» **EXERCISE DETAILS**:
Please copy exactly every line from the one that contains "CuScAs2O7 (C2), holes" to the end of the data below, with both ends included and no other lines.

--- MATERIAL FOR THIS TASK Enclosed Below ---

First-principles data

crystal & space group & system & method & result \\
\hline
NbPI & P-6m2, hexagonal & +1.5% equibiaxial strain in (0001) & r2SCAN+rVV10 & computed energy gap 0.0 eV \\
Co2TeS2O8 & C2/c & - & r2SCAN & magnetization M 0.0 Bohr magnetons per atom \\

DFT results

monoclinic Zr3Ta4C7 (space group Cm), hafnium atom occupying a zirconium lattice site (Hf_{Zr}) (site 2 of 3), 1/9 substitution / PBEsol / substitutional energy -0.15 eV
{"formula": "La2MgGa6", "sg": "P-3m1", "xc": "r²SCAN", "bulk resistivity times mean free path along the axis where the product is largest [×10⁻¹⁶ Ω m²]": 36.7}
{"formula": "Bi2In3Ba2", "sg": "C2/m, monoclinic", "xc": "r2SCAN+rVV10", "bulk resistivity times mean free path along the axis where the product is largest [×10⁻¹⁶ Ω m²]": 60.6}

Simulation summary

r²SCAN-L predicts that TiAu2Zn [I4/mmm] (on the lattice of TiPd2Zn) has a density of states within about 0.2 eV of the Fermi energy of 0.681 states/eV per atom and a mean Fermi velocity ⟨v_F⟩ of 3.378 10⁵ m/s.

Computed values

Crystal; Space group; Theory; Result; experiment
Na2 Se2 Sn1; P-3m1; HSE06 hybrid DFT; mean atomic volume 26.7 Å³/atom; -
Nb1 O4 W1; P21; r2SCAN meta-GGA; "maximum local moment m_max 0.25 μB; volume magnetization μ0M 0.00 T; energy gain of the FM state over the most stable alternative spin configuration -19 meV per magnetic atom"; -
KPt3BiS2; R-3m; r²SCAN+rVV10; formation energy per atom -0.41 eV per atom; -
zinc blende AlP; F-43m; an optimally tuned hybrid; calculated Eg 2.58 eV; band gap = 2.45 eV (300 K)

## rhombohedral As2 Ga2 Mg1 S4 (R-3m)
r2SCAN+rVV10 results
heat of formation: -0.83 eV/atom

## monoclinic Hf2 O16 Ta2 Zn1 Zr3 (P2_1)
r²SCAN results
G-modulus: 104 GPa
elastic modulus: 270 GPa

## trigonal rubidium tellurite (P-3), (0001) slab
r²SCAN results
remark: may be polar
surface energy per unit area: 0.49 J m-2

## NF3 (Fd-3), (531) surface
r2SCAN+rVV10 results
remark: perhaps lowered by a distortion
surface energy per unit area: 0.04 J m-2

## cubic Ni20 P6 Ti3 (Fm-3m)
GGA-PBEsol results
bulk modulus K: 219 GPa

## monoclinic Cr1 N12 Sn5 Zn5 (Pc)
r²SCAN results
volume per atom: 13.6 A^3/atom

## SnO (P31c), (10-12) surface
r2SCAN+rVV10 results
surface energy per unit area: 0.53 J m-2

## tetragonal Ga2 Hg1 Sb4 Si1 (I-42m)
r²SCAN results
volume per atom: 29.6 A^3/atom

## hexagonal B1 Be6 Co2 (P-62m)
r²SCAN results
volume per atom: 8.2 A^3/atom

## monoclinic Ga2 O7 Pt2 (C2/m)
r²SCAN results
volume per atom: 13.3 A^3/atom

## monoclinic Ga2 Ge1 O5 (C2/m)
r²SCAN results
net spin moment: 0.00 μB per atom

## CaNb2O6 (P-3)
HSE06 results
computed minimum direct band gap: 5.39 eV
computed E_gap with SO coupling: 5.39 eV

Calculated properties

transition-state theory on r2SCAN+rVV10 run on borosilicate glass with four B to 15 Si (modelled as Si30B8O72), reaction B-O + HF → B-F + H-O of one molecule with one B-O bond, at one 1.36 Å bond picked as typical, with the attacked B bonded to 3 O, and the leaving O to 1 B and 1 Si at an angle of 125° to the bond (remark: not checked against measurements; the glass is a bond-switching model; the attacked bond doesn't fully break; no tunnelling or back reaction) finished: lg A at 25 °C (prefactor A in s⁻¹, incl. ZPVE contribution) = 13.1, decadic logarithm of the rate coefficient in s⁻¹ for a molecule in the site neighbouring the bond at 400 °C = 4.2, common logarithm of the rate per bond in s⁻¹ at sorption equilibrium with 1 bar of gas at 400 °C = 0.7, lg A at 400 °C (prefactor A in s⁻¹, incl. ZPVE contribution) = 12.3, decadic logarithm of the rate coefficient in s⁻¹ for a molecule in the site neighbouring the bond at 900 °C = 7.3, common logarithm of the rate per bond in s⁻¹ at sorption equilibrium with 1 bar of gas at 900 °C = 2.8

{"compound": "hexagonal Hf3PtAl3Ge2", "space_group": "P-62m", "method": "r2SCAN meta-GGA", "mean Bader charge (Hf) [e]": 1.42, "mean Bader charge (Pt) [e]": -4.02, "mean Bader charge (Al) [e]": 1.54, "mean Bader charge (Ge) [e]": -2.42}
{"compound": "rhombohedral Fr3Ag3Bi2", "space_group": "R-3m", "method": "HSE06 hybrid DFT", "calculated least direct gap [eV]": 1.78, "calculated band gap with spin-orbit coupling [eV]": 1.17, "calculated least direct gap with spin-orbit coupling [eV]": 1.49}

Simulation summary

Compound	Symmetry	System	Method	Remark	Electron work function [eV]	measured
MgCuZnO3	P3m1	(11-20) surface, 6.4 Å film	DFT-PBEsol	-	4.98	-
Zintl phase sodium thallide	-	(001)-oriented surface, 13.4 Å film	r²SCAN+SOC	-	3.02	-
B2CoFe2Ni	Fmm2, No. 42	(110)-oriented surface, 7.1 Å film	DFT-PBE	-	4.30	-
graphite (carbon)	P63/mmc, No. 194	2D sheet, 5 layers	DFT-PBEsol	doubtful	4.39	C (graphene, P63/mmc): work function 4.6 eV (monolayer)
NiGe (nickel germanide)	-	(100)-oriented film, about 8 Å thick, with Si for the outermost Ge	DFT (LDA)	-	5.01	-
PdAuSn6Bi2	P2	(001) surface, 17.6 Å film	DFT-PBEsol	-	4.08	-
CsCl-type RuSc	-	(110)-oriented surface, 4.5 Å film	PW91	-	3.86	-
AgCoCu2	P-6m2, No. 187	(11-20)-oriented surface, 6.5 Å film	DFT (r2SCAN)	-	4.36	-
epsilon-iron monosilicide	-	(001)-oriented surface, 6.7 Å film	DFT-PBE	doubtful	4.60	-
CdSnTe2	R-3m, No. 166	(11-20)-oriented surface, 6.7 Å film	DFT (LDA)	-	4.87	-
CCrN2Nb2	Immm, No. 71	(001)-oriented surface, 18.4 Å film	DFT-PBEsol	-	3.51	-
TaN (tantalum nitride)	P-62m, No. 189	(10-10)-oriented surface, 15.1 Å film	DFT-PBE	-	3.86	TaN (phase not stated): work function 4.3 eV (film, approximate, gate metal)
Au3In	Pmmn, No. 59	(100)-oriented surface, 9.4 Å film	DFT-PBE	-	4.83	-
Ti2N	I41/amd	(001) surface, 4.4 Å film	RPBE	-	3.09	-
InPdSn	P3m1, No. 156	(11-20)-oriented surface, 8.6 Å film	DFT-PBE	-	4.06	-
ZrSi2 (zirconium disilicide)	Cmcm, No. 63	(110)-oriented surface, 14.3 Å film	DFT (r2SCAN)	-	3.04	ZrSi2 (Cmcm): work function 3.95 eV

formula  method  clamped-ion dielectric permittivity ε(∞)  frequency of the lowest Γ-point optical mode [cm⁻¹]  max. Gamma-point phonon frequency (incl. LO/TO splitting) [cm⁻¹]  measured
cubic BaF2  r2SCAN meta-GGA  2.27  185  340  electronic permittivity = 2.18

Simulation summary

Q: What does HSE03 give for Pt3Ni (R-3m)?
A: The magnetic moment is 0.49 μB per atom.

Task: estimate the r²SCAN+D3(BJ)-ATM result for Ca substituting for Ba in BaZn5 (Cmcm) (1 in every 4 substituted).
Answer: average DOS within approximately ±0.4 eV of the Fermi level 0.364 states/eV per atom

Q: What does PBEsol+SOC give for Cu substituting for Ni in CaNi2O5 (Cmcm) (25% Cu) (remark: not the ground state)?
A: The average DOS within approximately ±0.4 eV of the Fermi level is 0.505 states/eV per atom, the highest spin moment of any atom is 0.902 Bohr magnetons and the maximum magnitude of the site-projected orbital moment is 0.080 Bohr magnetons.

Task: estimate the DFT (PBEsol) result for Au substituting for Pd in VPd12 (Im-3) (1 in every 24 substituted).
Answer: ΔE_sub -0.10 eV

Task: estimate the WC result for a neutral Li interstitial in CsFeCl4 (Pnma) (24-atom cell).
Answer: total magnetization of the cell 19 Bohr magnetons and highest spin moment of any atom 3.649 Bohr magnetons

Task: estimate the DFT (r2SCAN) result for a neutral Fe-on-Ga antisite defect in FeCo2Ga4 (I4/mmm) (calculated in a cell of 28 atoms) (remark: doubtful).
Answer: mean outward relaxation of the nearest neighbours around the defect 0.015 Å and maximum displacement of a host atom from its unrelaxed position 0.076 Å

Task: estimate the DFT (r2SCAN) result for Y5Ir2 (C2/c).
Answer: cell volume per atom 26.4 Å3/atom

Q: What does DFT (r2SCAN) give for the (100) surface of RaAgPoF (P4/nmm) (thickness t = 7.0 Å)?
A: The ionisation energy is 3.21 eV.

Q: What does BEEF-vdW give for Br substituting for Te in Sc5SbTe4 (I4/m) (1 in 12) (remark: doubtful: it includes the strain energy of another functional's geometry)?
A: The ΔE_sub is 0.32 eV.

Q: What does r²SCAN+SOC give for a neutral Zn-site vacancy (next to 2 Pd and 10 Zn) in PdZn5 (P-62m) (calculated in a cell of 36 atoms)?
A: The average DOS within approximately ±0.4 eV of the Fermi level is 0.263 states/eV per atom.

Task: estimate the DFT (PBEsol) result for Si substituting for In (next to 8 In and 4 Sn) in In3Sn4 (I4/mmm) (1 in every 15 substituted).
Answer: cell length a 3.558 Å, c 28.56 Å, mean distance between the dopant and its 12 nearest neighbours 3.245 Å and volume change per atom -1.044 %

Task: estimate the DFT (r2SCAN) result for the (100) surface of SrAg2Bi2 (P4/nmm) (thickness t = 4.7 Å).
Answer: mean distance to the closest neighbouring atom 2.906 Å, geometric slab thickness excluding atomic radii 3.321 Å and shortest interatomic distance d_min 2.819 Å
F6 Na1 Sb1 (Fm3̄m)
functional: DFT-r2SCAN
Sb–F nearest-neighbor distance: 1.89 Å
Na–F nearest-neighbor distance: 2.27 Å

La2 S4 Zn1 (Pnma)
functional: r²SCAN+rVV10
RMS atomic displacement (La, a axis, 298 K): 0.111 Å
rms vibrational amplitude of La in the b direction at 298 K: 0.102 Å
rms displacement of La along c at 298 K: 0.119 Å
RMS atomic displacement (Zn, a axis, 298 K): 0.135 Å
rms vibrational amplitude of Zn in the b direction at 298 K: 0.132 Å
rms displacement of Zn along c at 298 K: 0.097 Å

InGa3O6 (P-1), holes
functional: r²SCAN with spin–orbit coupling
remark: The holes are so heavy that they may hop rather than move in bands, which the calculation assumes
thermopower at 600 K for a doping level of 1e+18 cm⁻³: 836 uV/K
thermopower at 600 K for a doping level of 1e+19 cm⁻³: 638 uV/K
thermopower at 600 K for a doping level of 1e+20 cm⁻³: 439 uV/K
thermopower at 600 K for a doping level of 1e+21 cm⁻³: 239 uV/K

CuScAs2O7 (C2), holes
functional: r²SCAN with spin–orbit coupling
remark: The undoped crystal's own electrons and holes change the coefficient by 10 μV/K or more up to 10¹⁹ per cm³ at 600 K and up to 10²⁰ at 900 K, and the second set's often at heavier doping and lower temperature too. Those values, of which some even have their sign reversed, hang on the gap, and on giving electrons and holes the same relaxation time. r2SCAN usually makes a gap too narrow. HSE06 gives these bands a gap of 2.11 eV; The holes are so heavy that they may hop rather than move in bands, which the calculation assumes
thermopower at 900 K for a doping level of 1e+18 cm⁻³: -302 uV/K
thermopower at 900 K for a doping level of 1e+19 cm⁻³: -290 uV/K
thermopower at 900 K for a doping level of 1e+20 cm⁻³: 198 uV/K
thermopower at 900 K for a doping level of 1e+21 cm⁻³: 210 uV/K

--- End of Enclosed MATERIAL FOR THIS TASK ---

» **EXERCISE RESPONSE**:
CuScAs2O7 (C2), holes
functional: r²SCAN with spin–orbit coupling
remark: The undoped crystal's own electrons and holes change the coefficient by 10 μV/K or more up to 10¹⁹ per cm³ at 600 K and up to 10²⁰ at 900 K, and the second set's often at heavier doping and lower temperature too. Those values, of which some even have their sign reversed, hang on the gap, and on giving electrons and holes the same relaxation time. r2SCAN usually makes a gap too narrow. HSE06 gives these bands a gap of 2.11 eV; The holes are so heavy that they may hop rather than move in bands, which the calculation assumes
thermopower at 900 K for a doping level of 1e+18 cm⁻³: -302 uV/K
thermopower at 900 K for a doping level of 1e+19 cm⁻³: -290 uV/K
thermopower at 900 K for a doping level of 1e+20 cm⁻³: 198 uV/K
thermopower at 900 K for a doping level of 1e+21 cm⁻³: 210 uV/K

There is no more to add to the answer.